Evercore ISI reiterated an Outperform rating on Dell with a $270 price target, implying upside from the current $252.80 share price, and said its estimates are modestly above consensus at $34.9 billion in revenue and $2.89 EPS for fiscal Q1 2027. The firm highlighted continued AI infrastructure momentum, with Dell AI Factory now serving more than 5,000 customers and potential upside to the company's $50 billion AI server target. Dell is also seen as having room to raise fiscal 2027 guidance of $140 billion in sales and $12.90 EPS, supported by stronger AI server demand and new product launches.

Analysis

The important read-through is not just that demand is improving, but that the mix is getting better: AI server pull-through plus a firmer enterprise backdrop should support both top-line and utilization, which matters more than headline revenue for margin leverage.

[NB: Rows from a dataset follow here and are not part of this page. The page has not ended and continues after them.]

Relaxed structures: Ti2Sn6S2AsSe13

A second As atom was put on Se sites at different distances from the first, in As-doped TiSn3SSe7. All runs used one cell of 24 atoms, in which the atoms and the lattice relaxed.

Ti2Sn6S2AsSe13 (Cm), relaxed in rVV10:
{"group": "Cm", "cell": {"a": 13.743, "b": 7.731, "c": 13.469, "beta": 120.41}, "sites": [["As", "2a", 0.4064, 0, 0.1839], ["S", "4b", 0.4058, 0.2347, 0.6046], ["Se", "2a", 0.0942, 0, 0.8688], ["Se", "2a", 0.1157, 0.5, 0.8635], ["Se", "2a", 0.1357, 0, 0.6333], ["Se", "2a", 0.1436, 0.5, 0.6201], ["Se", "2a", 0.3643, 0, 0.3452], ["Se", "2a", 0.3685, 0.5, 0.3689], ["Se", "2a", 0.4054, 0.5, 0.1451], ["Se", "4b", 0.0927, 0.2457, 0.367], ["Se", "4b", 0.1362, 0.2654, 0.1386], ["Se", "4b", 0.3427, 0.2453, 0.8661], ["Sn", "2a", 0.0017, 0.5, 0.9725], ["Sn", "2a", 0.2425, 0, 0.5112], ["Sn", "2a", 0.2556, 0.5, 0.491], ["Sn", "2a", 0.495, 0.5, 0.0026], ["Sn", "4b", 0.2544, 0.241, 0.0204], ["Ti", "4b", 0.004, 0.2495, 0.5004]]}

TiSn3SAsSe6 (Cm), close pair, relaxed in rVV10:
{"group": "Cm", "cell": {"a": 13.681, "b": 7.94, "c": 13.544, "beta": 118.29}, "sites": [["As", "2a", 0.0619, 0, 0.6791], ["As", "2a", 0.1244, 0, 0.8831], ["S", "4b", 0.0946, 0.242, 0.3837], ["Se", "2a", 0.1168, 0.5, 0.8665], ["Se", "2a", 0.1197, 0.5, 0.6054], ["Se", "2a", 0.3378, 0, 0.3596], ["Se", "2a", 0.3829, 0.5, 0.3818], ["Se", "2a", 0.4105, 0, 0.1353], ["Se", "2a", 0.411, 0.5, 0.1383], ["Se", "4b", 0.1512, 0.2528, 0.1321], ["Se", "4b", 0.3567, 0.2484, 0.8605], ["Se", "4b", 0.4319, 0.2595, 0.633], ["Sn", "2a", 0.0019, 0, 0.9964], ["Sn", "2a", 0.0066, 0.5, 0.9946], ["Sn", "2a", 0.2265, 0, 0.5039], ["Sn", "2a", 0.2422, 0.5, 0.4872], ["Sn", "4b", 0.2636, 0.2555, 0.0046], ["Ti", "4b", 0.4808, 0.214, 0.4707]]}

TiSn3SAsSe6 (Pm), middle pair, relaxed in rVV10:
{"group": "Pm", "cell": {"a": 7.534, "b": 3.795, "c": 11.028, "beta": 90.76}, "sites": [["As", "1b", 0.7929, 0.5, 0.1719], ["S", "1a", 0.2947, 0, 0.6288], ["Se", "1a", 0.3423, 0, 0.151], ["Se", "1a", 0.6546, 0, 0.869], ["Se", "1a", 0.7497, 0, 0.3249], ["Se", "1b", 0.1508, 0.5, 0.3601], ["Se", "1b", 0.1568, 0.5, 0.8667], ["Se", "1b", 0.8587, 0.5, 0.6032], ["Sn", "1a", 0.0257, 0, 0.016], ["Sn", "1b", 0.4555, 0.5, 0.5038], ["Sn", "1b", 0.4852, 0.5, 0.0008], ["Ti", "1a", 0.0331, 0, 0.5039]]}

TiSn3SAsSe6 (Cm), far pair, relaxed in rVV10:
{"group": "Cm", "cell": {"a": 14.142, "b": 7.863, "c": 12.764, "beta": 119.84}, "sites": [["As", "2a", 0.3861, 0.5, 0.3601], ["As", "2a", 0.3901, 0, 0.1593], ["S", "4b", 0.4059, 0.2529, 0.593], ["Se", "2a", 0.086, 0, 0.8585], ["Se", "2a", 0.0964, 0.5, 0.8668], ["Se", "2a", 0.1417, 0, 0.6297], ["Se", "2a", 0.157, 0.5, 0.6303], ["Se", "2a", 0.3794, 0, 0.3531], ["Se", "2a", 0.3815, 0.5, 0.1585], ["Se", "4b", 0.0813, 0.2466, 0.3535], ["Se", "4b", 0.1508, 0.2505, 0.1581], ["Se", "4b", 0.349, 0.2488, 0.8762], ["Sn", "2a", 0.0014, 0, 0.0089], ["Sn", "2a", 0.0051, 0.5, 0.0136], ["Sn", "2a", 0.2397, 0.5, 0.4671], ["Sn", "2a", 0.245, 0, 0.4895], ["Sn", "4b", 0.2393, 0.2422, 0.01], ["Ti", "4b", 0.0191, 0.2611, 0.5114]]}

TiSn3SSe7 (Cm), relaxed in rVV10:
{"group": "Cm", "cell": {"a": 13.454, "b": 7.706, "c": 13.616, "beta": 119.39}, "sites": [["S", "4b", 0.2159, 0.25, 0.6179], ["Se", "2a", 0.0099, 0, 0.3774], ["Se", "2a", 0.01, 0.5, 0.3774], ["Se", "2a", 0.2342, 0.5, 0.1359], ["Se", "2a", 0.2342, 0, 0.1359], ["Se", "2a", 0.2654, 0, 0.8614], ["Se", "2a", 0.2654, 0.5, 0.8614], ["Se", "2a", 0.4855, 0, 0.6293], ["Se", "2a", 0.4856, 0.5, 0.6293], ["Se", "4b", 0.0135, 0.25, 0.8622], ["Se", "4b", 0.2851, 0.25, 0.3726], ["Se", "4b", 0.4838, 0.25, 0.1379], ["Sn", "2a", 0.2441, 0, 0.4923], ["Sn", "2a", 0.2441, 0.5, 0.4924], ["Sn", "2a", 0.4995, 0, 0.0005], ["Sn", "2a", 0.4995, 0.5, 0.0005], ["Sn", "4b", 0.2489, 0.25, 0.9977], ["Ti", "4b", 0.0142, 0.25, 0.5148]]}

If Dell can prove that its order book is broadening beyond a few hyperscaler-style customers, the market will likely reward the stock for a longer-duration earnings stream rather than treating it as a cyclical hardware beneficiary. The main second-order effect is competitive pressure on OEM/server peers and memory suppliers. If Dell is able to hold pricing while scaling AI infrastructure, it signals the supply chain is tight enough that component access, not end-demand, remains the gating factor; that typically shifts bargaining power toward the few vendors with secured allocation and away from smaller assemblers that still need spot sourcing. The flip side is that memory inflation can compress near-term gross margin faster than revenue can re-rate, so the next print is likely a margin-versus-guidance trade rather than a pure beat/miss event. Consensus appears to be underestimating how much of Dell’s re-rating is now dependent on guidance architecture, not just quarterly EPS. After a 100%+ run, the stock no longer needs strong results to go higher; it needs incremental evidence that fiscal 2027 can be raised without sacrificing margin quality. That makes the setup asymmetric: a clean guide raise could extend momentum, while even a modest gross margin slip would likely trigger a sharp de-grossing because the easy multiple expansion has already happened.